The last two weeks have seen many of Lloydminster’s children returning to school in person once again. One local principal, working with some of the City’s youngest, says it’s been a smooth transition back.

Along with all other schools under the Lloydminster Catholic School Division’s purview, Mother Teresa Early Childhood Education Centre welcomed students back gradually, starting their first week with smaller split classes before coming back to full capacity.

Like schools across both of Lloydminster’s divisions, they have implemented extra sanitization of items or toys, separation of classes into smaller cohorts and physical distancing indicators. Due to the fact that Mother Teresa only deals in classes from Pre-Kindergarten to Grade 2, masks are not mandatory in class, but kids are still wearing them on the bus as recommended by Public Health.

Principal Sheila Jurke says the kids have responded positively to wearing masks on the bus and being back at school with the new rules.

“If you come by our school, you’ll see at the end of the day that the children all have [masks] on, they’re all wearing them, their parents have educated them in what the expectations are for being back at school.

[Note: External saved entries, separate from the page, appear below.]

Machine-learning estimates, not calculations

Compound & Method & Remark & Result \\
\hline
Ce(001)/NiSi$_2$(110) interface & ML-estimated r2SCAN+rVV10 & this method has passed no lab check, and failed one on pairs that react & work of separation (WoS) 3.32 J/m^2 \\
bcc W(100)/La$_2$O$_2$Te(101) junction & ML-estimated r2SCAN+rVV10 & this method failed a lab check: work of separation & work of interfacial separation 1.41 J/m^2 \\
Sb(0001)/MoN(0001) interface & ML-estimated r2SCAN+rVV10 & this method has passed no lab check, and failed one on pairs that react & work of separation (WoS) 0.71 J/m^2 \\
FeRh(110)/W$_5$Si$_3$(110) junction & ML-estimated r2SCAN+rVV10 & - & work of interfacial separation 4.35 J/m^2 \\
P-3m1 PtSe2(0001) on Fm-3m Rb2O(111) & ML-estimated r2SCAN+rVV10 & this method failed a lab check: work of separation & work of interfacial separation 0.48 J/m^2 \\
MgS(100)/tetragonal ZrO$_2$(100) junction & ML-estimated r2SCAN+rVV10 & - & work of interfacial separation 0.85 J/m^2 \\
Pnma ZrPtGe(100) on P-43m Cu3VSe4(100) & ML-estimated r2SCAN+rVV10 & this method failed a lab check: work of separation & work of interfacial separation 2.56 J/m^2 \\
R3m GeTe(11-20) on Pnnm CaCl2(100) & ML-estimated r2SCAN+rVV10 & - & work of interfacial separation 0.21 J/m^2 \\
Mo$_5$Si$_3$(101)/Hf$_2$Te(100) junction & ML-estimated r2SCAN+rVV10 & - & work of interfacial separation 2.75 J/m^2 \\
Rh(100)/HfW$_2$(100) junction & ML-estimated r2SCAN+rVV10 & - & work of interfacial separation 6.13 J/m^2 \\
P-3m1 BaMg2P2(0001) on P3121 GeO2(10-10) & ML-estimated r2SCAN+rVV10 & - & work of interfacial separation 2.45 J/m^2 \\
CrSb(10$\bar{1}$0)/CoPt(001) junction & ML-estimated r2SCAN+rVV10 & - & work of interfacial separation 4.04 J/m^2 \\
Ni$_3$Si(100)/TaAs$_2$(20$\bar{1}$) junction & ML-estimated r2SCAN+rVV10 & - & work of interfacial separation 3.57 J/m^2 \\
Pm-3n V3Ge(100) on P4/nmm InBi(001) & ML-estimated r2SCAN+rVV10 & - & work of interfacial separation 1.91 J/m^2 \\
VTc(100)/trigonal SiO$_2$(10$\bar{1}$1) junction & ML-estimated r2SCAN+rVV10 & this method failed a lab check: work of separation & work of interfacial separation 2.99 J/m^2 \\
P63/mmc Os(10-11) on F-43m BAs(110) & ML-estimated r2SCAN+rVV10 & this method failed a lab check: work of separation & work of interfacial separation 3.45 J/m^2 \\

Rough figures, taken from calculations and perturbed at random.

The value we adopt for the approximate PBE0 (+/0) defect level above the top of the valence band of H at an interstitial site next to an Al-for-Hf substitution (H(i)–Al(Hf)) in ferroelectric orthorhombic HfO2 is 1.06 eV.
[approximate r²SCAN+rVV10] The work of separation W_sep for Ir(001) on Zr-ended SrZrO3(101) (orthorhombic perovskite structure) (remark: this method failed a lab check: a work of adhesion's change between two substrates) is 2.11 J/m².
The approximate r2SCAN prediction for the E_seg (relative to bulk In0.5Ga0.5As) of P replacing As at the interface between In0.5Al0.5As and the In0.5Ga0.5As(001) substrate (impurity sheet density 1.44×10¹⁴ cm⁻²) is -0.1 eV.
In the approximate r2SCAN description of the Sb-on-As or Sb-on-P substitutional defect at the interface of In0.5Ga0.5As on (001) InP (impurity sheet density 0.72×10¹⁴ cm⁻²), the shift of the VBO and CBO (In0.5Ga0.5As − InP) is 0.01 eV.
Within the approximate r2SCAN approximation, the E_seg (relative to bulk In0.5Ga0.5P) for the C-on-As or C-on-P substitutional defect at the interface of In0.5Ga0.5P on (001) GaAs (impurity sheet density 1.56×10¹⁴ cm⁻²) takes the value -0.16 eV.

I think that’s gone a long way because we really have seen great compliance from our school community as a whole.”

At Mother Teresa, they’ve put in place child-friendly distancing stickers, one child in the bathroom at a time policy, and split the playground into smaller zones so that kids stay within their cohort group. She adds that teachers remain with students, and educational assistants are woven into the cohort system. Librarians are also moving classroom to classroom instead of the kids going there.

Jurke also credits her staff and the LCSD’s Prevention With A Purpose Program for helping staff and students feel at ease with the new guidelines.

“We know that if we are asking children to do something, we need to show them and not just tell them. So that Prevention With A Purpose program actually watched the children through, step by step, how to sanitize, why we sanitize, why we socially distance, how to be safer in the classroom than we were before, and it really approaches it in a way that’s not scary.”

Friday marked the end of their first week with full classes for all schools under the LCSD’s banner.